Task requirements — Every line below between the line holding "Net spin moment" and the line holding "Volume | PBE+U gives 13.62 Å³ per atom", inclusive, should be repeated exactly, and all other lines omitted.

Stored data entries:
Sr3VCrO6 (C2/c)

The starting structure is that of Sr3ScRhO6 (R-3c), with Rh replaced by Cr, and Sc replaced by V.

VASP relaxed the atoms and the lattice in PBE+U, with PBE PAW potentials (O, V_pv, Cr_pv, Sr_sv), a 520 eV cutoff, Gaussian smearing of 0.05 eV, U = 3.25 eV on V d, U = 3.7 eV on Cr d and 4×4×4 k-points along the computed cell's own vectors. r2SCAN was run once at that geometry, with no U, from the same starting spins. Its potential for Cr has the 3p shell in the core. The spins are collinear and spin–orbit coupling is left out, so no moment has an orbital part. An atom's moment is the part within a sphere round it, so the atoms' moments needn't add up to the cell's. In a test, such moments on V to Ni lay typically 0.2 to 0.4 μB from measured ordered moments. In a test, a search of spin orders like the one below ended with antiparallel spins for three in four known antiferromagnets, and with parallel ones for seven in eight ferromagnets.

Computing times, on virtual CPUs of a shared server
Method | k-points | Work | Runs | Total CPU time
PBE+U (VASP) | 4×4×4 | 1 cell of 22 atoms, relaxed | 13 | 15 h
r2SCAN (VASP) | 4×4×4 | 1 cell of 22 atoms, fixed geometry | 1 | 1.9 h
A total includes any relaxation, mostly from another method's geometry, and further runs for band edges, spin states, other properties or references, whose cells and meshes can differ.

The PBE+U formation energy is against the pure elements, each relaxed by the same method but with no U on V or Cr. It includes the fitted corrections of Wang et al. (2021) that the Materials Project uses: −0.687 eV for each O, −1.700 eV for each V and −1.999 eV for each Cr. In a test on known compounds, such values lay typically 0.05 eV per atom from measured enthalpies, and over 0.18 in one case of ten. It doesn't show whether the crystal is stable against other compounds.

The crystal is monoclinic (C2/c). Its 22-atom cell in JSON:
{"lattice_angstrom": [[4.8736, 2.8144, 3.6281], [-4.8899, 2.8232, 3.6432], [-0.0006, -5.6279, 3.6281]], "species": ["O", "O", "O", "O", "O", "O", "O", "O", "O", "O", "O", "O", "V", "V", "Cr", "Cr", "Sr", "Sr", "Sr", "Sr", "Sr", "Sr"], "fractional": [[0.7854, 0.465, 0.5942], [0.6004, 0.7857, 0.472], [0.471, 0.5954, 0.7895], [0.0271, 0.7125, 0.8987], [0.9049, 0.0332, 0.7137], [0.7096, 0.9028, 0.0281], [0.2125, 0.5332, 0.4061], [0.3975, 0.2125, 0.5283], [0.5269, 0.4028, 0.2108], [0.9708, 0.2857, 0.1016], [0.2883, 0.0954, 0.9722], [0.0929, 0.965, 0.2866], [0.7453, 0.7491, 0.7538], [0.2526, 0.2491, 0.2465], [0.4989, 0.4991, 0.5002], [0.9989, 0.9991, 0.0002], [0.113, 0.3844, 0.746], [0.7531, 0.1138, 0.3861], [0.3824, 0.7491, 0.1167], [0.8849, 0.6138, 0.2543], [0.2448, 0.8844, 0.6142], [0.6155, 0.2491, 0.8836]]}

Spin moments in μB, in the same order of atoms:
PBE+U: −0.01 −0.01 0.00 −0.01 −0.01 −0.01 −0.01 −0.01 0.00 −0.01 0.00 −0.01 −1.81 −1.81 2.87 2.87 0.00 0.00 0.00 0.00 0.00 0.00
r2SCAN: 0.00 0.00 0.00 0.00 0.00 0.00 0.00 0.00 0.00 0.00 0.00 0.00 −1.72 −1.72 2.77 2.77 0.00 0.00 0.00 0.00 0.00 0.00

Property | Method and value
Net spin moment of the 22-atom cell | PBE+U gives 2.00 μB, r2SCAN gives 2.00 μB
Formation energy | PBE+U gives −2.873 eV/atom
Volume | PBE+U gives 13.62 Å³ per atom

In PBE+U the state given has antiparallel spins that don't cancel, and a gap at the computed k-points. Its spins started with sizes of 3 μB on V and 4 μB on Cr. The crystal was first relaxed from a start with parallel spins, and two other patterns of signs were then tried at that geometry. The lower lay 61 meV per atom of Cr or V below the first state, so it was relaxed in its turn and was taken further. The first had parallel spins, with a net moment of 10.00 μB for this cell. An order that wasn't tried may lie lower. While the symmetry was kept, the lowest of these states had partly filled d levels and no gap. So it was relaxed again with no symmetry, which lets the d orbitals fill otherwise. That lowered it by 48 meV per atom, and gave the structure and values here. The orders weren't compared again. Any distortions of under 0.02 Å were then averaged out. The crystal started in the space group R-3c and ended in C2/c. That change may belong to this one state at 0 K, and need not be seen in a sample.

Exercise solution —
Net spin moment of the 22-atom cell | PBE+U gives 2.00 μB, r2SCAN gives 2.00 μB
Formation energy | PBE+U gives −2.873 eV/atom
Volume | PBE+U gives 13.62 Å³ per atom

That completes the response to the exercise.